Multi-parton interactions in pp collisions using charged-particle flattenicity with ALICE

TL;DR

This paper introduces a new event shape observable called flattenicity to classify pp collision events, enabling a clearer study of multi-parton interactions and collective effects without the bias of traditional multiplicity-based methods.

Contribution

The study proposes and applies flattenicity as a novel event classifier in pp collisions, improving the understanding of multi-parton interactions and small-system collectivity.

Findings

Flattenicity effectively selects minijet-enhanced events.

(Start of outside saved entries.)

Computed values

cubic O₇Sc₂Ti₂ [Fd3̄m] by rigid-ion Morse (force field) -> mean atomic volume 11.1 Å3/atom
monoclinic Ag₂Sn₅ [C2/m] by AM05 -> mean atomic volume 23.8 Å3/atom
cubic perovskite rubidium calcium hydride, +0.8% biaxial strain parallel to (001) by r²SCAN -> mean atomic volume 18.7 Å3/atom [measured: unstrained RbCaH3 (Pm-3m): volume = 18.80 Å³/atom (diffraction)]
tetragonal AgAlO₄Ti [I4̄] by r²SCAN -> mean atomic volume 15.1 Å3/atom
SnMoS4 [P2/m] by optB88-vdW -> mean atomic volume 21.2 Å3/atom
tetragonal zinc telluride [P4₂/mnm] by PET-OMat-S (machine-learned potential) -> mean atomic volume 31.2 Å3/atom [measured: ZnTe (F-43m): volume = 28.08 Å³/atom (diffraction)]
C7H4Cl2O [P21] by LDA -> mean atomic volume 11.2 Å3/atom [measured: volume = 12.56 Å³/atom (120 K, diffraction)]
monoclinic Ba₂O₂Se₂Sn [P2₁/m] by r²SCAN -> mean atomic volume 24.9 Å3/atom
tetragonal ordered PbHf₀.₅Ti₀.₅O₃ [P4/mmm] by r²SCAN -> mean atomic volume 13.1 Å3/atom
Sc2S2Te [I4/mmm] by PBEsol -> mean atomic volume 22.4 Å3/atom
orthorhombic ordered Cs₀.₅K₀.₅NbO₃ [Amm2] by SevenNet-l3i5 (machine-learned potential) -> mean atomic volume 14.8 Å3/atom
tetragonal N₅Ta₄ [I4/m], -2% biaxial strain parallel to (100) by PBEsol -> mean atomic volume 10.7 Å3/atom
TiV3Co8 [P-4m2] by PET-OMat-S (machine-learned potential) -> mean atomic volume 11.7 Å3/atom
orthorhombic AgCl₅Mg₂ [Cmcm] by PBE0-1/3 -> mean atomic volume 23.1 Å3/atom
TiRe3S4Se4 [P3m1] by r2SCAN+D3(BJ) -> mean atomic volume 19.5 Å3/atom
VTe2 [Pa-3] by LDA -> mean atomic volume 23.6 Å3/atom [measured: VTe2 (C2/m): volume = 24.47 Å³/atom (diffraction)]
tetragonal MgSi₂SrZn [P4₂/mmc] by TM -> mean atomic volume 20.1 Å3/atom
rhombohedral Al₄Fe₂Mn [R3̄m], P = 15 GPa by PET-OMat-S (machine-learned potential) -> mean atomic volume 12.3 Å3/atom
orthorhombic tin dioxide [Pbca] by MACE-MPA-0 (machine-learned potential) -> mean atomic volume 13.1 Å3/atom [measured: SnO2 (P42/mnm): volume = 11.92 Å³/atom (diffraction)]
monoclinic Mg₂O₈Ta₃ [C2/m] by MACE-MPA-0 (machine-learned potential) -> mean atomic volume 11.8 Å3/atom
tetragonal Ru₈Si [I4/mmm] by MACE-MPA-0 (machine-learned potential) -> mean atomic volume 13.8 Å3/atom
orthorhombic ordered BeZnS₀.₅Te₁.₅ [Pmm2] by PBEsol+U -> mean atomic volume 22.4 Å3/atom
AsRhF6 [R-3] by HSE06 -> mean atomic volume 14.1 Å3/atom
Ba3Ga2Ge2 [Immm], -2.4% biaxial strain in the (001) plane by r²SCAN -> mean atomic volume 30.2 Å3/atom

Particle spectra vary with flattenicity and multiplicity.

Results show differences between PYTHIA 8 and EPOS LHC predictions.

Abstract

Event classifiers based either on the charged-particle multiplicity or on event topologies, such as spherocity and underlying event, became very useful tools to study collective-like behaviors in small collision systems. However, multiplicity-based event classifiers were shown to bias the data sample in a way that can obscure the effects of multi-parton interactions, and, this way, make it difficult to pin down the origins of small-system collectivity. In this proceedings, the measurement of the transverse momentum ($p_{\mathrm{T}}$) spectra of primary charged pions, kaons, (anti)protons and unidentified hadrons in inelastic pp collisions at $\sqrt{s}=13~\mathrm{TeV}$ are reported. Events are classified using a novel event shape observable, flattenicity, that was proposed to select minijet-enhanced pp collisions. Particle production is studied as a function of flattenicity and double-differentially as a function of flattenicity and charged-particle multiplicity. The results are compared with theoretical predictions from the PYTHIA 8 and EPOS LHC Monte Carlo models.